The city changed the zoning after losing a law suit that cost the city hundreds of thousands of dollars to defend. That loss eliminated the housing cap—a good change because it was an artificial number that essentially could have been grabbed from the sky.
To comply, the City Council rezoned 70 acres to allow as many as 3,277 units for higher density apartments and condominiums (densities average between 30 and 40 units per acre, a bit higher than the 30 units to the acre that is common in apartment complexes around Hacienda Business Park and Stoneridge Mall).
George Bowen, a resident of the Parkside neighborhood next to the Ken Mercer Sports Park, is particularly concerned about an office property on West Las Positas Boulevard that backs to the drainage canal across from the Parkside neighborhood. What’s curious is that any change there—across from Hart Middle School—will have no impact on the immediate neighborhood other than visually. It is isolated and any traffic does not come into play until Hopyard Road.

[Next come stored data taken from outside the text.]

ZnAlAsSe (space group Pmn21), temperature: 300 / Boltzmann equation in r2SCAN / lattice thermal conductivity (κ_xx + κ_yy + κ_zz)/3 at 300 K (r2SCAN, BTE) 15.12 W/m·K / worst-direction phonon thermal conductivity k_ph at 300 K (Boltzmann transport, r2SCAN) 14.39 W/m·K / ratio of κ_L in the most conductive direction to that in the least conductive at 300 K (Boltzmann transport, r²SCAN) 1.12 / average phonon linewidth-to-frequency ratio at 300 K from the Boltzmann transport equation with r2SCAN 0.76 % / r2SCAN BTE coherent share of κ_lat at 300 K 0.50 %
SrNdAlO4 (space group I4mm) / an optimally tuned hybrid (remark: 4f levels left out) / calculated E_g 5.58 eV
NaTaN2 (space group R-3m) / HSE06 / calculated minimum direct band gap 2.92 eV
NiAs2O4 (space group P42/mbc) / r2SCAN+U (remark: without scattering by spins) / lattice thermal conductivity along the a axis at 300 K from the Boltzmann transport equation with r2SCAN+U 5.34 W/m·K / κ_lat,b (300 K, BTE, r²SCAN+U) 5.34 W/m·K / lattice thermal conductivity along the c axis at 300 K (BTE, r2SCAN+U) 9.35 W/m·K / phonon thermal conductivity κ_ph in the direction where it is highest, from the Boltzmann equation with r2SCAN+U at 300 K 9.35 W/m·K / orientation-averaged κ_ph at 300 K with all elements monoisotopic (Boltzmann transport, r2SCAN with a Hubbard U correction) 6.73 W/m·K
Si2BP (space group I-42d) / r2SCAN / calculated volume deformation potential a_V of the bandgap 1.91 eV / pressure coefficient of the energy gap (dE_g/dp) -15.2 meV per GPa / calculated volume deformation potential of the minimum direct band gap 1.91 eV
Pt3Cd2 (space group P4/m) / phonons alone in r2SCAN, at 300 K / electronic mean free path ℓ at T = 300 K calculated with r²SCAN 12.9 nm
indium niobate (space group P2/c), start: r²SCAN / GW (G0W0 from r2SCAN) / calculated E_g 5.13 eV
TiV2O4 (space group Cmmm) / r2SCAN+rVV10 / ΔE_f -2.77 eV atom⁻¹
LaGaTe2 (space group R-3m) / r2SCAN / density 5.54 g/cm^3 / formation energy with respect to competing phases 143 meV/atom / atomization energy per atom 3.97 eV atom⁻¹
Pt2HgPo3 (space group P-3m1) / vdW-DF3-opt2 / ΔE_f -0.18 eV atom⁻¹
Y5Sn4 (space group Cmce) / r2SCAN / electron-phonon resistivity at 300 K 60.4 micro-ohm cm
AsSe2 (space group P21) / Boltzmann equation in r2SCAN+rVV10 / r2SCAN BTE coherent share of κ_lat at 300 K 7.99 % / ratio of κ_L in the most conductive direction to that in the least conductive at 300 K (Boltzmann transport, r²SCAN) 1.92 / worst-direction phonon thermal conductivity k_ph at 300 K (Boltzmann transport, r2SCAN) 0.73 W/m·K / average phonon linewidth-to-frequency ratio at 300 K from the Boltzmann transport equation with r2SCAN 1.49 % / lattice thermal conductivity (κ_xx + κ_yy + κ_zz)/3 at 300 K (r2SCAN, BTE) 1.05 W/m·K
Ga3SiCN3 (space group P3m1) / HSE06+D3 / ΔE_f -0.59 eV atom⁻¹
chromium gallium carbide (space group P63/mmc) / r2SCAN / mean atomic volume 11.9 Å^3/atom
Sc2UO6 (space group P42/mnm) / perturbation theory (r2SCAN) / electronic relative permittivity ε_el provided to AMSET 4.9
rubidium stannate (space group Cmcm) / r2SCAN+rVV10 / shear modulus 19 GPa / elastic modulus (E) 52 GPa
lithium samarium molybdate (space group P1) / HSE06 / mean atomic volume 12.9 Å^3/atom
TeSe2 (space group C2) / strained cells' stresses (r2SCAN+rVV10) / P-wave modulus (AMSET input) 40 GPa
Ba3Lu4O9 (space group R3) / DD-r2SCANH with spin-orbit coupling / DD-r²SCANH E_g(min. direct) − E_g(fundamental) 0.00 eV
LaBiMn4O12 (space group P-31m) / r2SCAN+U / mean atomic volume 11.4 Å^3/atom
Li4Ni(PO4)2 (space group P21/c) / r2SCAN+U (remark: the magnetic order is undecided) / maximum on-site magnetic moment 1.69 Bohr magnetons / magnetic polarization J 0.00 T / energetic preference for ferromagnetism over the lowest-lying alternative ordering 0.0 meV per magnetic atom
Cu2CdSnTe3S (space group Cm) / r2SCAN+rVV10 / phonon thermal conductivity κ_ph in the direction where it is highest, from the Boltzmann equation with r2SCAN at 300 K 4.39 W/m·K
LiPdSn (space group P4/nmm) / r2SCAN+rVV10 / total magnetic moment per atom 0.00 μ_B/atom
YMgIr (space group Pnma) / r2SCAN / ΔE_f -0.71 eV atom⁻¹
TlNbS2 (space group P-6m2) / r2SCAN / total magnetic moment per atom 0.00 μ_B/atom
FeV2O6 (space group C2/c) / HSE06, on the structure from r2SCAN+U, of the electrons alone, at long wavelengths / birefringence Δn 0.051 / refraction index 2.074
walstromite (BaCa2Si3O9) / r2SCAN / total magnetic moment per atom 0.00 μ_B/atom
ScHf2NbCo8 (space group R3m), (10-11) surface / r2SCAN / E_surf 2.38 J/m²
Tl3FeCl5 (space group I4/mcm) / r2SCAN / ΔE_f -1.17 eV atom⁻¹
NiSi3P4 (space group I-42m) / HSE06 / calculated E_g 0.90 eV
Ca2Rh3Si (space group R-3m) / r2SCAN / calculated E_g 0.00 eV
ordered Cd0.8Zn0.2Se (space group R3m) / r2SCAN / bulk modulus B_0 53 GPa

Computed values

At the r2SCAN level, the (001) face of CrAsSe (space group P213, no. 198) (12.1 Å thick layer) shows an electron affinity of 4.77 eV. According to PBEsol, Pd3Ni3Ag2AuIn6 (space group R3) has a volume of 17.7 Å³/atom. At the PBEsol level, the point defect V_Al^{×} in FeAlF6 (space group R-3, no. 148) (supercell of 32 atoms) shows a net spin moment of the cell of 17 μB and a largest spin moment on one atom of 4.076 μB. According to PBEsol, the (001) face of PuPt (space group Cmcm, no. 63) (8.5 Å thick layer) has a mean distance to the nearest neighbour of 2.826 Å, a distance between the film's outermost nuclei of 6.314 Å and a shortest distance between two atoms of 2.804 Å. At the r²SCAN+D3(BJ) level, a two-dimensional crystal of HgHI (space group P1, no. 1) (1 ML) shows a theoretical smallest direct gap of 2.240 eV. At the LDA level, Sr4SiGeO8 (space group Pc) (remark: doubtful: it includes the strain energy of another functional's geometry) shows a formation energy of -3.12 eV/atom. According to PBEsol, the point defect V_Sr^{×} in SrCuInS3 (space group Cmcm, no. 63) (supercell of 36 atoms) has a mean outward shift of the defect site's first shell of neighbours of 0.036 Å and a largest shift of a host atom of 0.129 Å. At the WC level, the (10-10) face of WNi2 (space group P6/mmm, no. 191) (7.0 Å thick layer) shows a work function of 4.99 eV. At the r2SCAN level, the point defect V_Si^{×} in SnGe2SiO8 (space group P2/m, no. 10) (supercell of 48 atoms) shows a theoretical widest gap near the Fermi level of 2.004 eV and a theoretical gap between filled and empty levels of 0.464 eV. According to LAK, the (100) face of ordered HgSe0.5Te0.5 (space group Pmn21, no. 31) (4.5 Å thick layer) has a theoretical band gap of 1.41 eV. At the r²SCAN+D3(BJ)-ATM level, the point defect V_Cu^{×} in RbCuC2 (space group P42/mmc, no. 131) (32-atom cell, chemical potentials of the pure elements) shows a formation energy of 3.49 eV. At the r2SCAN level, the point defect S_Sb in LiMnSb (space group P4/nmm, no. 129) (1/8 substitution) shows a lattice constant a of 4.456 Å, a lattice constant c of 6.540 Å, a mean distance from the doped site to its 8 nearest neighbours of 2.683 Å and a change in volume per atom of -3.985 %. At the HSE06 level, the point defect Sb_Sn (site 2 of 2) in ordered Sn0.75Ge0.25O2 (space group C222, no. 21) (1/9 substitution) shows a theoretical widest gap near the Fermi level of 2.734 eV and a theoretical gap between filled and empty levels of 0.000 eV. According to r2SCAN, the point defect C_i^{×} in Y5CN4 (space group R-3m, no. 166) (supercell of 30 atoms) has a largest shift of a host atom of 0.409 Å. According to r2SCAN, ZnBi2F8 (space group C2/m) has a hole mass (harmonic mean over directions) of 1.443 m_e. At the HISS level, the (100) face of ordered Sn0.25Ge0.75 (space group C2, no. 5) (10.4 Å thick hydrogen-passivated film) shows a theoretical smallest direct gap of 1.749 eV. At the MACE-MPA-0 (machine-learned potential) level, a neutral Al-on-Ag antisite (next to 4 Ag and 6 Al) in YAg5Al7 (space group C2) (26-atom cell, from the pure elements) shows a formation energy of 0.20 eV. At the r²SCAN+rVV10 level, the point defect V_As^{×} (site 3 of 4) in As8Te3 (space group C2/m, no. 12) (supercell of 33 atoms) shows a density of states within about 0.4 eV of the Fermi level of 0.318 states/eV per atom. According to PBEsol, a thin film exposing the (110) face of Nb8Pt (with a thickness of about 14 Å) has a work function of 4.61 eV. According to r²SCAN+D3(BJ)-ATM+SOC, a neutral Kr interstitial in Sr2Ga2Ge (space group C2/m) (30-atom cell, from the pure elements) (remark: doubtful: it includes the strain energy of another functional's geometry) has a formation energy of 3.32 eV. According to r²SCAN+D3(BJ), the point defect Se_Br in HfCl2Br2 (space group P2/c, no. 13) (1/12 substitution) has a net spin moment of the cell of 1 μB and a largest spin moment on one atom of 0.573 μB. At the PBEsol level, Zn substituting for Co in SrCo2PAs (space group I4mm) (1 in 10) shows a lattice constant a of 3.817 Å, a lattice constant c of 11.59 Å, a mean distance from the doped site to its 4 nearest neighbours of 2.386 Å and a change in volume per atom of 1.577 %. At the vdW-DF level, the (110) surface of MgLaCuZn (space group F-43m) (4.9 Å film) (remark: doubtful: it includes the strain energy of another functional's geometry) shows a surface energy of 1.05 J/m2. At the HSE06 level, Bi substituting for Ta (site 1 of 3) in Hf3Ta4NbC8 (space group P2/m) (1 in 8) shows a density of states within about 0.4 eV of the Fermi level of 0.193 states/eV per atom.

Former City Councilwoman Kay Ayala, an agitator against most development in the city regardless of how a potential development went through the formal process, is advising Bowen and his group, Pleasanton Voters for Smart Growth.
What’s being missed is that the City Council moved the annual cap to just 230 units while it was formalizing the rezoning. That becomes a truly artificial limit, but one that will take council approval to change.
If the only housing approved is the higher-density projects, we are talking about almost 15 years of building permits.
The rhetoric about the sky is falling is nothing more than that—rhetoric to spark panic.
I disagree with George on one other point—Pleasanton long ago quit being a "city of planned progress."
Now it is all about process—without any regard to time table, capital or being reasonable. That’s why it takes more than 10 years for an affordable senior housing project that redevelops the city’s Kottinger Place and Pleasanton Gardens.
Some proudly call it the "Pleasanton way." It’s gone beyond the absurdity that characterized Livermore in the 1980s-90s—something that former Mayor Marshall Kamena was instrumental in changing to a much more business-like approach.
The outcome in the Kottinger Gardens new project was OK—way below excellent when it comes to maximizing the opportunity to provide affordable housing to low-income seniors. If that is typical of "the Pleasanton way," a change to a more rational, time-sensitive approach is way, way overdue.